Despite the recent modest drop in stocks, the S&P remains just shy of all time highs, and near valuations which according to Goldman are at nosebleed levels and which market participants recently admitted are the most overvalued since 2000. Furthermore, with the market seemingly finding itself painfully rangebound in a world where until recently volatility was non-existent, traders desperate for alpha, have been scrambling for a strategy that produces a steady stream of profits.

One such trade was proposed overnight by SocGen's Andrew Lapthorne, who notes that "the only strategy to stand out this year is short-term (1 month) price reversal, which involves selling last month’s  winner and buying the losers."

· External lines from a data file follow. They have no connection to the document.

Calculated properties

Q: What does LAK on r2SCAN+rVV10 geometries give for 2H-WSe2 (P63/mmc) with a substitutional Re_W density of 6.7×10²⁰ cm⁻³ (4.17% of the W sublattice) (bulk layered crystal, periodic array of neutral dopants, at the undoped r2SCAN+rVV10 lattice, site symmetry mm2, no spin-orbit coupling) (remark: not checked against measurements; another form is close in energy, and other methods may prefer it)?
A: The rhenium character of the conduction band edge is 6.9 % and the energy of the minority-spin conduction band edge relative to the majority-spin edge is -0.064 eV.

Q: What does RPBE on rescaled r2SCAN geometries give for S trapped at a vacancy of Ti in titanium aluminide (TiAl) [P4/mmm] (S next to 4 Ti and 8 Al) (remark: not checked against measurements; run without spin, though r2SCAN would give the crystal moments)?
A: The vacancy trapping energy of interstitial sulfur neglecting zero-point energy (positive when trapping is favorable) is 2.04 eV and the trapping energy of interstitial sulfur at the vacancy (positive if trapping is favourable, including r2SCAN zero-point energy) is 2.07 eV.

Task: estimate the CCSD(T)//ωB97X-D3(BJ) result for the gas-phase ligand exchange Si(CH3)3(N(CH3)2) + AlH3 → SiH(CH3)3 + AlH2(N(CH3)2) (remark: not checked against measurements).
Answer: enthalpic barrier at 298 K from infinitely separated reactants along the singlet reaction path -16.1 kJ/mol

Task: estimate the r2SCAN+rVV10 result for Fe_Ti at the 180° domain wall parallel to (100) in the tetragonal phase of BaTiO3 (with a and b clamped to SrTiO3, charge -1, defect at (0.5, 0.5, 0.5) of the non-polar parent's cell, one defect per 65 Å² of wall, wall moving held flat) (remark: not checked against measurements).
Answer: clean-wall barrier for an equal wall area 0.296 eV

Q: What does rev-vdW-DF2 give for AlI3 adsorbed on Al-terminated θ-CuAl2(001) precovered with 3.8 (Cp) per nm² (1.83 nm² cell) (remark: this method missed its lab check on clean surfaces; the surface itself rearranges; an adsorbed state may be short-lived; the search may have missed a lower arrangement of the layer; the clean surface's cell may differ in width; it binds differently on the clean surface)?
A: The E_ads − E_ads(clean surface), positive if weaker is 0.78 eV.

Q: What does r2SCAN+rVV10 give for the etch step HF(g) → F (on 2 Cu) + H (on 3 Cu) (HF breaking its H-F bond) on Cu (110) surface, no adsorbates (1.08 nm² cell)?
A: The F-H separation at the saddle point (bond broken in the reaction) is 1.28 Å and the ω_imag at the TS, lower bound on its absolute value is 1230 cm^-1.

Q: What does DFT-r2SCAN give for In2O3 (Ia-3) with Mo on 6.25% of the In sites (1.9×10²¹ cm⁻³) (periodic array of neutral dopants, site beside 6 O, at the undoped r2SCAN lattice, site symmetry -3, no spin-orbit coupling) (remark: not checked against measurements; another form is close in energy, and other methods may prefer it; dopant states pin the Fermi level, so the carrier count is an estimate)?
A: The band velocity relative to the undoped band's (corrected for the array's band folding, conduction band, at the level that 0.5 electrons per dopant would reach) is 0.95, the spectral weight kept by the unfolded band (conduction band, at the level that 0.5 electrons per dopant would reach) is 93 %, the share of the band on Mo (conduction band, at the level that 0.5 electrons per dopant would reach) is 3.8 % and the share of the band on the replaced atom before doping (conduction band, at the level that 0.5 electrons per dopant would reach) is 3.7 %.

Q: What does r2SCAN+rVV10 give for a free-standing (100) film of 8 cation layers cut from tetragonal (P42/nmc) Hf0.5Zr0.5O2 (indexed on a 3.6 × 3.6 × 5.2 Å cell, Hf and Zr in alternate planes, with 5 H2O taken up on each face per 37 Å² cell) (remark: not checked against measurements)?
A: The ΔE vs. bulk m-phase (P21/c) and free H2O at 0 K is -136.6 meV per cation and the parent-crystal ΔE vs. bulk monoclinic (P21/c) is 94.5 meV per cation.

Q: What does DFT-PBEsol give for antisite disorder in nickel monoaluminide (NiAl) [Pm-3m] (long-range order parameter 0.51, where 1 is ordered and 0 random) (remark: a cell changed shape, which a film might not allow)?
A: The d_min(Al–Al) is 2.50 Å, the shortest Al–Ni distance is 2.28 Å and the d_min(Ni–Ni) is 2.30 Å.

Q: What does RPBE//r2SCAN+rVV10 give for the reaction O-H* + O-AlCl2* → (O)2AlCl* + HCl (later ligand exchange; following O-H* + AlCl3 → O-AlCl2* + HCl; the grafted Al is bonded to one O and one OH of the surface) on OH-covered a-SiO2 with 4.1 OH nm⁻² (1.45 nm² cell) (remark: r2SCAN+rVV10 missed its lab check on barriers; one patch of a glass that a learned potential made; other bonds change too)?
A: The reverse barrier height with respect to the products in their adsorbed state is 0.31 eV and the overall reaction barrier, maximum energy rise from any state to a subsequent state, including product desorption is 1.41 eV.

Task: estimate the B2GP-PLYP-D3(BJ)//ωB97X-D3(BJ) result for gaseous B(OEt)3 (name: triethoxyborane (TEB)) (remark: not checked against measurements).
Answer: vertical ionization potential 10.15 eV and ionization energy (adiabatic) 9.75 eV

Task: estimate the r2SCAN+rVV10 result for SiMe3(NMe2) adsorbed on bare anatase TiO2(101) (coverage 0.86 per nm², intact).
Answer: d_min(N_ads-Ti_surf) 2.39 Å, largest Δr(Si–N) upon adsorption 0.088 Å, largest Δr(C–N) upon adsorption 0.036 Å and largest Δr(Si–C) upon adsorption -0.011 Å

Task: estimate the rev-vdW-DF2 result for solid Ga(C2H6Se)Cl3 (C2H6Se has SMILES C[Se]C) (molecular crystal, space group Pbcm, 4 formula units per primitive cell) (remark: this method missed its lab check on differences between like compounds; this functional's sublimation energies depend on the pseudopotentials).
Answer: magnitude of the static lattice energy (vibrations neglected) 103.0 kJ/mol, latent heat of sublimation at 298 K 97.5 kJ/mol, E_coh (relative to isolated molecules at the in-crystal geometry) 123.0 kJ/mol and energy of the gas-phase optimised molecule relative to the isolated molecule in its crystal conformation -19.9 kJ/mol

Q: What does ωB97M-V//ωB97X-D3(BJ) give for the gas-phase dissociative ionization e⁻ + AlH2(NHtBu) → AlH2 + NHtBu⁺ (rearranged) + 2 e⁻ (remark: not checked against measurements)?
A: The thermodynamic threshold (T = 0 K) is 9.35 eV.

Q: What does harmonic transition-state theory on RPBE//rev-vdW-DF2 give for H elimination from cyclo[CH2CH2CHCHCH]* on Pt(111) to give CpH* + H*?
A: The log10 kf(200 °C) in s⁻¹ is 5.0, the log10 kf(300 °C) in s⁻¹ is 6.3, the log10 kf(400 °C) in s⁻¹ is 7.3 and the log10 of the site-normalized backward rate constant in s⁻¹ at unit coverages, 300 °C is 5.5.

Task: estimate the DFT-r2SCAN result for Ag migration by the interstitial mechanism in TiB2 [P6/mmm].
Answer: QTAIM charge of Ag in the ground-state configuration -0.87 e, Ag magnetic moment in the lowest-energy configuration 0.0 μB, relaxation volume Ω_rel of the lowest-energy state 25.5 Å^3, shortest Ag-B distance in the lowest-energy state 2.00 Å and shortest Ag-Ti distance in the lowest-energy state 2.49 Å

Task: estimate the PBE0-D3(BJ)/SMD//B3LYP-D4 result for HF-mediated Si–N bond breaking with H3O⁺ participation in the Si(NH2)(OH)2-NH2 cluster model of SiN_x in aqueous media (3 further explicit waters, etchant at 1 mol/L, its parts already together, associative path) (remark: this method missed its lab check).
Answer: relative Gibbs energy of the pre-reactive complex (25 °C, separated reactants as zero) -28.4 kJ/mol, free energy of the Si–O bond-forming transition state TS1 relative to the isolated reactants at 25 °C -11.5 kJ/mol, free energy of intermediate 1 (adduct) at 25 °C with respect to the separated reactants -38.9 kJ/mol, ΔG(separated reactants → TS2) at 25 °C with 2 H transfers in TS2 -30.8 kJ/mol, G_rel of intermediate 2 (adduct, 25 °C, reference: reactants at infinite separation) -87.9 kJ/mol and ΔG‡(TS3) relative to separated reactants (Si–F formation + 3 H transfers, 25 °C) -39.5 kJ/mol

Task: estimate the RPBE//r2SCAN+rVV10 result for the reaction Hf* + F* + SiH4(g) → HfH* + SiH3F(g) at a top Hf atom (originally bonded to 5 F and 1 O) on amorphous HfO2 surface with an F coverage of 6.7 nm⁻² (1.19 nm² cell) (remark: not checked against measurements; one patch of a glass that a learned potential made; the surface is metastable, as it has a lower form).
Answer: ΔE_rxn for the ligand-uptake step 0.80 eV

Task: estimate the B2GP-PLYP-D3(BJ)//ωB97X-D3(BJ) result for the gas-phase dissociative electron attachment e⁻ + Mo(NtBu)2(OH) → Mo(NtBu)(OH)⁻ + NtBu (remark: not checked against measurements; spin-contaminated).
Answer: thermodynamic threshold (T = 0 K) 3.98 eV

Task: estimate the r2SCAN + T-matrix and Boltzmann transport result for rhodium at the carbon position (Rh(C)) in 4H-silicon carbide (4H polytype, quasi-cubic (k) C site, charge +1, no free-carrier scattering, 1e20 defects/cm³, averaged over directions) (remark: this method missed its lab check on dopants that give free carriers; the defect's scattering is probably a little low).
Answer: lattice thermal conductivity at 300 K with a boundary scattering length of 20 nm 23.3 W/mK, lattice thermal conductivity at 300 K with a boundary scattering length of 100 nm 46.5 W/mK and lattice thermal conductivity at 300 K with a boundary scattering length of 1000 nm 71.9 W/mK

Task: estimate the r2SCAN+rVV10 result for wurtzite-structure GaN containing 16.7 at.% zinc and 16.7 at.% titanium relative to total cations ((0001) film at 0% biaxial strain, one quasi-random Ga32Zn8Ti8N48 cell).
Answer: effective coordination number of Ga 3.9, mean interatomic distance from Ga to its bonded neighbors 1.944 Å, effective coordination number of Zn 3.9, mean interatomic distance from Zn to its bonded neighbors 2.022 Å, effective coordination number of Ti 3.9 and mean interatomic distance from Ti to its bonded neighbors 1.925 Å

Q: What does DD-PBE0 give for interstitial F in amorphous In-Ga-Zn-O with an In:Ga:Zn atomic ratio of 2:3:1 (at a site where it rests at charge -1 as a fluoride ion, with F bonded to Ga at 1.99 Å, In at 2.10 Å, Fermi level at the conduction band minimum, against ½F2) (remark: a learned potential made the glass; not checked against measurements; one site in one model)?
A: The energy of formation for charge state -1 is -3.42 eV.

Q: What does LAK on r2SCAN geometries give for an O atom (bonded to 1 Ga and 3 Zn at 1.97 to 2.26 Å) in amorphous Ga-Zn oxide (Ga:Zn = 2:1) (defect-free, quenched sample 2) (remark: such values missed their lab check; a learned potential made the glass)?
A: The nuclear quadrupole coupling constant C_Q of ¹⁷O is 2.77 MHz.

Task: estimate the r2SCAN with HSE06 band edges result for lead at the zirconium position (Pb(Zr)) in monoclinic zirconia [P21/c].
Answer: no-phonon line energy for hole trapping by the defect in charge state -2 2.91 eV, relaxation energy for hole capture in charge state -2 0.78 eV, ⟨ħω⟩ (h⁺ capture, initial q = -2) 65 meV, lower bound on the HR factor for hole capture at charge -2 12.1, classical NMP hole-capture barrier (initial charge state -2) 1.45 eV and emission linewidth at 300 K for hole capture by the -2 charge state 0.58 eV

Task: estimate the optB88-vdW//rev-vdW-DF2 result for CHOH adsorbed on the Ru(0001) surface with 1.9 preadsorbed Cp ligands per nm² (1.59 nm² cell) (remark: the same calculation in rev-vdW-DF2 missed its lab check on clean surfaces; an adsorbed state may be short-lived; the clean surface's cell may differ in width).
Answer: E_ads − E_ads(clean surface), positive if weaker 0.05 eV

Task: estimate the rev-vdW-DF2//r2SCAN+rVV10 result for the reaction Ru(EtCp)2 → C14H17Ru* + H* (by C-H scission, and then H2O leaves to the gas; Ru(EtCp)2 = bis(ethylcyclopentadienyl)ruthenium) at a full inhibitor layer of acetic acid (bound by AcOH + OH* → C2H3O2* + H2O; 5.7 per nm²), less one molecule per cell, on wz-CoO(0001) with 5.7 bridging OH nm⁻², as a model of the native oxide on cobalt (1.40 nm² cell) (remark: not checked against measurements; this method nearly closes the oxide's gap).
Answer: apparent activation energy relative to the separated reactants 0.98 eV, activation energy from the adsorbed state 1.63 eV, shift of the transition-state energy by the inhibitor, inhibited less uninhibited surface, each at its best site 0.77 eV, ΔE_rxn (separated reactants → adsorbed products) 0.86 eV and ΔEr for non-interacting reactants going to non-interacting products 1.96 eV

Task: estimate the DD-RSH-CAM result for Co on Mg's site in MgAl2O4 spinel [Fd-3m].
Answer: shortest Co–O bond length, q = -1 1.98 Å and off-center distance of the Co dopant, charge state -1 0.10 Å

Task: estimate the PBE0-D4//rev-vdW-DF2 result for SnBr4 in solid form (molecular crystal, space group P21/c, 4 formula units per primitive cell) (remark: the same calculation in rev-vdW-DF2 missed its lab check on differences between like compounds).
Answer: magnitude of the static lattice energy (vibrations neglected) 75.0 kJ/mol, latent heat of sublimation at 298 K 70.0 kJ/mol and ΔE_disp (D4 part of the static sublimation energy) 84.2 kJ/mol

Q: What does DFT-r2SCAN give for substitutional H on an O site (H_O) in low-density amorphous InGaZnO4 (5.24 g/cm³) (charge 0, with H bonded to Zn at 1.62 Å, In at 2.23 Å, and 2.76 Å from the nearest O) (remark: a learned potential made the glass)?
A: The H Bader charge is -0.45 e.

Q: What does rev-vdW-DF2 give for the reaction CHCHCHC* → CHCHC* + CH* on Al-terminated RuAl(100)?
A: The C–C separation in the transition state of the bond undergoing scission is 2.47 Å, the magnitude of the imaginary vibrational wavenumber at the saddle point, slab kept rigid is 222 cm^-1, the net QTAIM charge on the adsorbate in the transition state is -3.71 e and the zero-point energy correction to the forward activation energy is -0.13 eV.

Task: estimate the ωB97M-V//ωB97X-D3(BJ) result for the gas-phase dissociative electron attachment e⁻ + HfPh(OMe)3 → HfPh(OMe)2⁻ + OCH3 (remark: not checked against measurements).
Answer: thermodynamic threshold (T = 0 K) 4.90 eV

Task: estimate the LAK on r2SCAN geometries result for an O atom (bonded to 2 Ga and 1 Zn at 1.79 to 1.98 Å) in amorphous In-Ga-Zn oxide (In:Ga:Zn = 2:1:2) (defect-free, quenched sample 3) (remark: such values missed their lab check; a learned potential made the glass).
Answer: nuclear quadrupole coupling constant C_Q of ¹⁷O 2.63 MHz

Here is his overnight note, according to which "Outperformance of reversal strategies points to a market struggling for direction"

Equities experienced a bit of a speed bump last week when the S&P 500 fell by more than 1% for the first time since September. The language accompanying this “steep sell-off” was really quite over-the-top, but given that the S&P 500 has declined by 1% or more on just seven occasions over the past year (versus an average of 25 per year historically), perhaps there was a pent-up desire to open the bear’s dictionary, particularly with commentators now having long exhausted the thesaurus for variations on the word “complacent”.

 

There is plenty to be bearish about. Equity valuations are tortuously high, with median valuations in the US and Europe near or at record highs, particularly once debt is included (i.e. on a EV/EBITDA basis). We estimate the US to be 25-30% over-valued if we compare today’s EV/EBITDA of 13 times to the 20-year average of 10 times (charts and data available on request). And earnings momentum, whilst improving in Japan and OK in Europe, is struggling in the US (1.5% has been cut from the S&P 500’s 2017 EPS so far this year, and 5% from the Russell 2000 2017 estimates), and what positive EPS momentum there is, is largely coming from Basic Materials (i.e. commodities). Expensive valuations coupled with no meaningful pick-up so far in US EPS momentum (quite the contrary for US smallcaps in fact) – and the market is struggling to make headway.

 

This directional doubt is also visible across our factor indices, with this year’s lack of performance dispersion across styles a complete contrast with last year’s volatility. Indeed the only strategy to stand out this year is short-term (1 month) price reversal, which involves selling last month’s winner and buying the losers.

 

Then again, judging by today's sharp rebound from overnight lows, traders may be resorting to that other far more popular, and far simpler trade: BTFD.